Abstract

Network Functions Virtualization (NFV) offers several benefits for Service Providers (SPs), such as mitigating equipment cost and increasing business agility. In NFV-enabled networks, inadequate placement of Virtualized Network Functions (VNFs) creates bottlenecks, impacting negatively on performance. Therefore, network operators must establish affinity and anti-affinity rules to avoid network and processing bottlenecks, and thus comply with Service Level Agreement (SLA) requirements of tenants. Affinity and anti-affinity rules in NFV must be broad and carefully elaborated to maintain service performance. Network operators must consider further than simply resource allocation when identifying affinity among VNFs.
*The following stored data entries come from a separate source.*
Relaxed structures from a DFT study of the Σ59 (3 3 10)[1-10] symmetric tilt grain boundary in bcc Nb

They can include metastable forms and reference structures, such as a clean host or a free molecule. Learned potentials proposed many of the starting structures, and made any amorphous part.

One form of the boundary (Nb82), relaxed in r2SCAN:
82
Lattice="4.6718 0 0 0 12.687 0 0 0 25.1651" pbc="T T T"
Nb 1.684 1.345 0.057
Nb 4.023 6.212 0.487
Nb 1.626 11.219 0.527
Nb 4.036 3.455 1.102
Nb 1.629 8.351 1.274
Nb 3.967 0.71 1.55
Nb 3.927 10.553 2.018
Nb 1.715 5.541 2.056
Nb 1.689 2.814 2.628
Nb 4.005 7.694 2.813
Nb 1.521 0.082 2.988
Nb 1.608 9.918 3.505
Nb 4.118 4.938 3.606
Nb 3.897 2.221 4.188
Nb 1.72 7.15 4.39
Nb 3.731 12.195 4.403
Nb 4.071 9.4 5.047
Nb 2.032 4.334 5.203
Nb 1.169 1.348 5.83
Nb 1.27 11.382 5.83
Nb 3.905 6.658 5.99
Nb 2.193 8.92 6.662
Nb 0.213 3.874 6.757
Nb 3.339 11.821 7.237
Nb 3.092 1.906 7.55
Nb 1.108 6.48 7.607
Nb 0.282 9.452 8.151
Nb 2.982 4.581 8.401
Nb 0.78 12.379 8.665
Nb 3.1 7.305 9.138
Nb 0.656 2.399 9.197
Nb 2.902 10.111 9.657
Nb 0.707 5.111 9.996
Nb 3.016 0.227 10.136
Nb 0.652 7.91 10.642
Nb 3.016 2.987 10.763
Nb 0.634 10.714 11.15
Nb 3.012 5.782 11.514
Nb 0.673 0.825 11.621
Nb 2.973 8.586 12.133
Nb 0.713 3.648 12.312
Nb 2.987 11.342 12.64
Nb 3.046 1.468 13.11
Nb 0.648 6.475 13.07
Nb 0.635 9.232 13.685
Nb 3.043 4.336 13.856
Nb 0.704 11.977 14.132
Nb 0.745 2.134 14.601
Nb 2.957 7.146 14.639
Nb 2.983 9.873 15.211
Nb 0.667 4.993 15.396
Nb 3.15 12.605 15.571
Nb 3.063 2.769 16.087
Nb 0.554 7.749 16.188
Nb 0.775 10.466 16.771
Nb 0.941 0.492 16.986
Nb 2.952 5.537 16.973
Nb 0.601 3.287 17.629
Nb 2.64 8.353 17.786
Nb 3.402 1.305 18.412
Nb 3.503 11.339 18.412
Nb 0.767 6.029 18.573
Nb 2.478 3.767 19.245
Nb 4.459 8.813 19.34
Nb 1.333 0.867 19.819
Nb 1.58 10.781 20.133
Nb 3.564 6.207 20.189
Nb 4.39 3.235 20.733
Nb 1.69 8.106 20.983
Nb 3.892 0.308 21.248
Nb 1.572 5.382 21.721
Nb 4.016 10.288 21.779
Nb 1.77 2.576 22.239
Nb 3.964 7.576 22.578
Nb 1.656 12.46 22.719
Nb 4.02 4.778 23.224
Nb 1.655 9.7 23.345
Nb 4.038 1.973 23.733
Nb 1.66 6.905 24.096
Nb 3.999 11.862 24.204
Nb 1.698 4.101 24.715
Nb 3.959 9.039 24.894

One form of the boundary (Nb84), relaxed in r2SCAN:
84
Lattice="4.6718 0 0 0 12.687 0 0 0 25.7674" pbc="T T T"
Nb 1.813 1.387 0.16
Nb 4.124 6.335 0.393
Nb 1.853 11.222 0.824
Nb 4.089 3.564 1.038
Nb 1.808 8.427 1.374
Nb 4.187 0.722 1.646
Nb 1.763 5.68 1.947
Nb 4.191 10.567 2.332
Nb 1.808 2.918 2.542
Nb 4.127 7.772 2.883
Nb 1.875 0.079 3.155
Nb 4.076 5.038 3.474
Nb 1.886 9.947 3.841
Nb 4.254 2.333 4.036
Nb 1.66 7.195 4.407
Nb 4.164 12.192 4.647
Nb 1.811 4.502 5.142
Nb 4.442 9.329 5.421
Nb 2.027 1.771 5.467
Nb 3.664 6.36 5.943
Nb 1.568 11.631 6.186
Nb 4.52 1.177 6.932
Nb 4.608 3.795 6.888
Nb 2.551 8.836 6.93
Nb 0.766 6.638 7.601
Nb 3.438 11.452 7.774
Nb 2.434 1.786 8.321
Nb 2.678 4.554 8.549
Nb 0.62 9.425 8.502
Nb 2.929 7.213 9.263
Nb 0.75 12.205 9.263
Nb 0.341 2.399 9.746
Nb 2.997 9.958 10.066
Nb 0.508 5.102 10.151
Nb 2.899 0.141 10.725
Nb 0.586 7.792 10.833
Nb 2.804 2.981 11.213
Nb 0.59 10.613 11.56
Nb 2.871 5.704 11.707
Nb 0.494 0.808 12.202
Nb 2.928 8.453 12.385
Nb 0.517 3.614 12.719
Nb 2.859 11.3 13.044
Nb 0.548 6.352 13.277
Nb 2.819 1.465 13.708
Nb 0.582 9.123 13.921
Nb 2.864 4.26 14.258
Nb 0.484 11.966 14.53
Nb 2.909 7.007 14.831
Nb 0.481 2.12 15.215
Nb 2.864 9.769 15.426
Nb 0.545 4.915 15.767
Nb 2.797 12.608 16.039
Nb 0.596 7.649 16.358
Nb 2.786 2.74 16.725
Nb 0.418 10.354 16.919
Nb 3.012 5.492 17.291
Nb 0.508 0.495 17.531
Nb 2.861 8.185 18.026
Nb 0.23 3.358 18.305
Nb 2.645 10.916 18.35
Nb 1.007 6.327 18.826
Nb 3.103 1.056 19.07
Nb 2.12 3.851 19.814
Nb 0.064 8.892 19.771
Nb 0.152 11.51 19.815
Nb 3.906 6.049 20.485
Nb 1.233 1.235 20.658
Nb 2.238 10.901 21.205
Nb 4.052 3.262 21.386
Nb 1.993 8.133 21.433
Nb 3.922 0.482 22.146
Nb 1.743 5.474 22.146
Nb 4.331 10.288 22.63
Nb 1.675 2.729 22.95
Nb 4.164 7.585 23.035
Nb 1.773 12.546 23.608
Nb 4.085 4.895 23.717
Nb 1.867 9.706 24.097
Nb 4.081 2.074 24.444
Nb 1.801 6.983 24.591
Nb 4.178 11.879 25.086
Nb 1.744 4.234 25.268
Nb 4.155 9.073 25.602

One form of the boundary (Nb84), relaxed in r2SCAN:
84
Lattice="4.6718 0 0 0 12.687 0 0 0 25.7673" pbc="T T T"
Nb 1.853 1.465 0.065
Nb 4.124 6.352 0.496
Nb 1.813 11.3 0.729
Nb 4.155 3.614 1.054
Nb 1.744 8.453 1.388
Nb 4.178 0.808 1.571
Nb 1.801 5.704 2.066
Nb 4.082 10.613 2.212
Nb 1.867 2.981 2.559
Nb 4.086 7.792 2.94
Nb 1.773 0.141 3.048
Nb 4.164 5.102 3.622
Nb 1.675 9.958 3.707
Nb 4.331 2.399 4.027
Nb 1.743 7.213 4.51
Nb 3.922 12.205 4.51
Nb 1.993 4.554 5.224
Nb 4.052 9.425 5.271
Nb 2.238 1.786 5.452
Nb 1.234 11.452 5.999
Nb 3.906 6.638 6.172
Nb 0.152 1.177 6.841
Nb 2.121 8.836 6.843
Nb 0.064 3.795 6.885
Nb 3.103 11.631 7.586
Nb 1.007 6.36 7.83
Nb 2.645 1.771 8.306
Nb 0.23 9.329 8.351
Nb 2.861 4.502 8.631
Nb 0.508 12.192 9.126
Nb 3.012 7.195 9.365
Nb 0.418 2.333 9.737
Nb 2.786 9.947 9.932
Nb 0.596 5.038 10.299
Nb 2.797 0.079 10.617
Nb 0.545 7.772 10.89
Nb 2.864 2.918 11.231
Nb 0.481 10.567 11.441
Nb 2.909 5.68 11.825
Nb 0.484 0.722 12.127
Nb 2.864 8.427 12.399
Nb 0.582 3.564 12.735
Nb 2.819 11.223 12.948
Nb 0.548 6.335 13.38
Nb 2.859 1.387 13.613
Nb 0.517 9.073 13.938
Nb 2.928 4.234 14.272
Nb 0.494 11.879 14.454
Nb 2.87 6.983 14.95
Nb 0.59 2.074 15.096
Nb 2.804 9.706 15.443
Nb 0.586 4.895 15.823
Nb 2.899 12.546 15.932
Nb 0.508 7.585 16.506
Nb 2.997 2.729 16.59
Nb 0.341 10.288 16.91
Nb 0.749 0.482 17.394
Nb 2.929 5.474 17.394
Nb 2.678 8.133 18.107
Nb 0.62 3.262 18.155
Nb 2.434 10.901 18.335
Nb 3.438 1.235 18.882
Nb 0.766 6.049 19.055
Nb 2.551 3.851 19.727
Nb 4.52 11.51 19.725
Nb 4.608 8.892 19.769
Nb 1.568 1.056 20.47
Nb 3.664 6.327 20.714
Nb 4.441 3.358 21.235
Nb 2.027 10.916 21.19
Nb 1.811 8.185 21.514
Nb 4.164 0.495 22.009
Nb 1.66 5.492 22.249
Nb 4.254 10.354 22.621
Nb 1.886 2.74 22.816
Nb 4.076 7.649 23.183
Nb 1.875 12.608 23.501
Nb 4.127 4.915 23.773
Nb 1.808 9.769 24.114
Nb 4.191 2.12 24.325
Nb 1.763 7.007 24.709
Nb 4.187 11.965 25.01
Nb 1.808 4.26 25.282
Nb 4.09 9.123 25.619

One form of the boundary (Nb88), relaxed in r2SCAN:
88
Lattice="4.6718 0 0 0 12.687 0 0 0 27.1673" pbc="T T T"
Nb 2.336 12.123 0.325
Nb 0 4.462 0.616
Nb 2.336 9.365 0.803
Nb 0 1.621 1.354
Nb 2.336 6.598 1.439
Nb 0 11.523 1.785
Nb 2.336 3.767 2.145
Nb 0 8.72 2.347
Nb 2.336 0.997 2.836
Nb 0 5.902 2.985
Nb 2.336 10.859 3.281
Nb 0 3.081 3.75
Nb 2.336 8.013 3.891
Nb 0 0.343 4.322
Nb 2.336 5.225 4.416
Nb 0 10.159 4.728
Nb 2.336 2.523 5.44
Nb 0 7.334 5.477
Nb 2.336 12.347 5.739
Nb 0 4.493 5.991
Nb 2.336 9.375 6.145
Nb 2.336 6.475 6.805
Nb 0 1.879 6.926
Nb 0 11.674 7.069
Nb 0 5.69 8.246
Nb 0 8.604 8.263
Nb 2.336 10.571 8.319
Nb 2.336 0.79 8.37
Nb 2.336 3.593 8.472
Nb 2.336 6.375 9.627
Nb 0 11.295 9.716
Nb 0 1.386 9.835
Nb 0 4.094 10.398
Nb 2.336 9.066 10.416
Nb 0 6.97 11.03
Nb 2.336 11.958 11.025
Nb 2.336 2.082 11.268
Nb 2.336 4.786 11.923
Nb 0 9.746 11.921
Nb 0 12.618 12.447
Nb 2.336 7.558 12.63
Nb 0 2.679 12.852
Nb 2.336 10.413 13.418
Nb 0 5.407 13.475
Nb 2.336 0.564 13.909
Nb 0 8.225 14.2
Nb 2.336 3.322 14.387
Nb 0 11.066 14.938
Nb 2.336 6.089 15.022
Nb 0 1.164 15.368
Nb 2.336 8.92 15.729
Nb 0 3.967 15.931
Nb 2.336 11.69 16.42
Nb 0 6.785 16.569
Nb 2.336 1.828 16.864
Nb 0 9.606 17.333
Nb 2.336 4.674 17.475
Nb 0 12.344 17.905
Nb 2.336 7.462 17.999
Nb 0 2.528 18.312
Nb 2.336 10.164 19.023
Nb 0 5.353 19.061
Nb 2.336 0.34 19.323
Nb 0 8.194 19.575
Nb 2.336 3.312 19.729
Nb 2.336 6.212 20.389
Nb 0 10.808 20.509
Nb 0 1.013 20.653
Nb 0 4.083 21.847
Nb 0 6.997 21.83
Nb 2.336 2.116 21.903
Nb 2.336 11.898 21.954
Nb 2.336 9.094 22.056
Nb 2.336 6.312 23.21
Nb 0 1.392 23.3
Nb 0 11.301 23.419
Nb 2.336 3.621 23.999
Nb 0 8.593 23.982
Nb 2.336 0.73 24.609
Nb 0 5.717 24.614
Nb 2.336 10.605 24.852
Nb 0 2.941 25.505
Nb 2.336 7.901 25.506
Nb 0 0.069 26.031
Nb 2.336 5.129 26.214
Nb 0 10.008 26.436
Nb 2.336 2.274 27.002
Nb 0 7.28 27.059

One form of the boundary (Nb172), relaxed in r2SCAN:
172
Lattice="9.3435 0 0 0 12.687 0 0 0 26.4953" pbc="T T T"
Nb 3.444 12.42 0.182
Nb 8.165 12.444 0.187
Nb 5.774 4.648 0.462
Nb 1.169 4.669 0.455
Nb 3.493 9.598 0.702
Nb 8.107 9.644 0.675
Nb 1.111 1.835 1.031
Nb 5.829 1.826 1.039
Nb 8.129 6.76 1.318
Nb 3.482 6.79 1.391
Nb 1.094 11.727 1.698
Nb 5.802 11.822 1.66
Nb 3.496 4.036 1.925
Nb 8.142 4.009 1.872
Nb 1.16 8.93 1.979
Nb 5.738 9.002 2.128
Nb 3.278 1.154 2.645
Nb 8.307 1.275 2.939
Nb 1.075 6.322 3.14
Nb 5.933 6.167 3.153
Nb 3.429 11.041 3.212
Nb 8.143 11.193 3.234
Nb 5.841 3.346 3.309
Nb 1.21 3.469 3.283
Nb 7.901 8.389 3.445
Nb 3.614 8.208 3.733
Nb 5.683 0.437 3.959
Nb 3.499 5.636 4.49
Nb 1.093 9.218 4.476
Nb 5.778 10.379 4.597
Nb 8.237 4.035 4.663
Nb 3.579 2.875 4.784
Nb 1.172 11.98 4.77
Nb 8.332 6.781 5.301
Nb 1.058 1.865 5.527
Nb 6.115 2.046 5.814
Nb 1.243 4.697 6.047
Nb 5.873 4.849 6.026
Nb 8.174 9.69 5.951
Nb 3.462 9.813 5.976
Nb 8.082 12.51 6.106
Nb 3.597 12.665 6.12
Nb 5.708 7.618 6.321
Nb 1.393 7.497 6.614
Nb 8.277 2.659 7.132
Nb 3.512 2.587 7.281
Nb 1.176 10.379 7.335
Nb 5.873 10.353 7.388
Nb 3.577 5.384 7.562
Nb 8.213 5.479 7.6
Nb 1.19 0.446 7.869
Nb 5.886 0.417 7.942
Nb 3.561 8.179 8.229
Nb 8.186 8.17 8.22
Nb 1.178 3.254 8.557
Nb 5.908 3.301 8.585
Nb 3.503 11.013 8.805
Nb 8.242 10.991 8.798
Nb 1.228 6.076 9.077
Nb 5.851 6.1 9.072
Nb 8.213 1.096 9.433
Nb 3.548 1.073 9.479
Nb 5.85 8.833 9.712
Nb 1.214 8.851 9.719
Nb 8.196 3.946 10.046
Nb 3.555 3.923 10.056
Nb 1.195 11.638 10.348
Nb 5.885 11.62 10.326
Nb 3.538 6.729 10.646
Nb 8.21 6.746 10.635
Nb 1.182 1.751 10.932
Nb 5.894 1.759 10.98
Nb 8.207 9.51 11.238
Nb 3.535 9.521 11.27
Nb 1.222 4.584 11.527
Nb 5.854 4.593 11.575
Nb 3.538 12.285 11.872
Nb 8.21 12.302 11.861
Nb 1.213 7.41 12.182
Nb 5.867 7.392 12.16
Nb 3.525 2.398 12.461
Nb 8.227 2.42 12.451
Nb 1.178 10.198 12.796
Nb 5.886 10.179 12.789
Nb 8.22 5.27 13.029
Nb 3.541 5.248 13.075
Nb 1.179 0.243 13.435
Nb 5.899 0.267 13.43
Nb 3.57 8.039 13.709
Nb 8.174 8.018 13.702
Nb 1.236 3.043 13.923
Nb 5.85 3.089 13.95
Nb 3.515 10.861 14.287
Nb 8.232 10.852 14.278
Nb 1.214 5.927 14.565
Nb 5.862 5.897 14.638
Nb 3.541 0.865 14.908
Nb 8.249 0.96 14.945
Nb 1.202 8.678 15.12
Nb 8.184 3.757 15.226
Nb 5.848 8.651 15.172
Nb 3.606 3.685 15.376
Nb 6.065 11.533 15.893
Nb 1.036 11.412 16.186
Nb 8.269 6.365 16.387
Nb 3.411 6.52 16.401
Nb 1.201 1.495 16.481
Nb 5.915 1.646 16.46
Nb 8.134 9.218 16.531
Nb 3.502 9.341 16.556
Nb 1.443 4.298 16.693
Nb 5.73 4.479 16.98
Nb 3.66 12.25 17.207
Nb 8.251 3.469 17.724
Nb 5.844 7.051 17.737
Nb 3.566 2.308 17.845
Nb 1.106 8.652 17.91
Nb 8.171 0.707 18.018
Nb 5.764 9.812 18.032
Nb 1.011 5.906 18.548
Nb 8.285 10.822 18.775
Nb 3.229 10.641 19.062
Nb 5.881 2.874 19.224
Nb 1.169 2.997 19.199
Nb 3.471 7.838 19.274
Nb 8.1 7.99 19.295
Nb 5.746 0.022 19.368
Nb 1.261 0.177 19.354
Nb 3.635 5.069 19.569
Nb 7.95 5.19 19.862
Nb 1.066 10.028 20.379
Nb 5.831 10.1 20.529
Nb 3.47 2.334 20.636
Nb 8.168 2.308 20.583
Nb 1.131 7.208 20.848
Nb 5.766 7.303 20.81
Nb 8.153 12.241 21.117
Nb 3.457 12.27 21.19
Nb 1.157 4.517 21.468
Nb 5.783 4.508 21.477
Nb 3.435 9.387 21.833
Nb 8.165 9.433 21.805
Nb 1.102 1.696 22.046
Nb 5.841 1.674 22.053
Nb 3.493 6.587 22.32
Nb 8.116 6.611 22.325
Nb 1.13 11.591 22.68
Nb 5.796 11.614 22.727
Nb 8.13 3.836 22.966
Nb 3.494 3.854 22.959
Nb 1.147 8.741 23.294
Nb 5.788 8.764 23.304
Nb 8.148 1.049 23.596
Nb 3.459 1.067 23.573
Nb 1.134 5.941 23.883
Nb 5.805 5.958 23.894
Nb 3.449 10.928 24.228
Nb 8.161 10.936 24.18
Nb 1.137 3.177 24.485
Nb 5.808 3.166 24.517
Nb 3.489 8.094 24.823
Nb 8.121 8.103 24.775
Nb 1.133 0.385 25.109
Nb 5.806 0.403 25.12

The criteria for VNFs affinity varies for different forwarding graphs. Geolocation, latency, packet loss, and bandwidth usage are some examples of criteria that can be considered as indicators of bottlenecks in high traffic networks. In this paper, we propose a solution to measure affinity between pairs of VNFs, based on a weighted set of affinity criteria considered relevant by a network operator. To evaluate the feasibility of our affinity model, we analyze three case studies over an experimental NFV scenario. We conclude that our affinity model can help network operators identify the cause of issues in NFV-enabled networks, as well as it may be used by NFV orchestrators to aid on VNFs migration and embedding.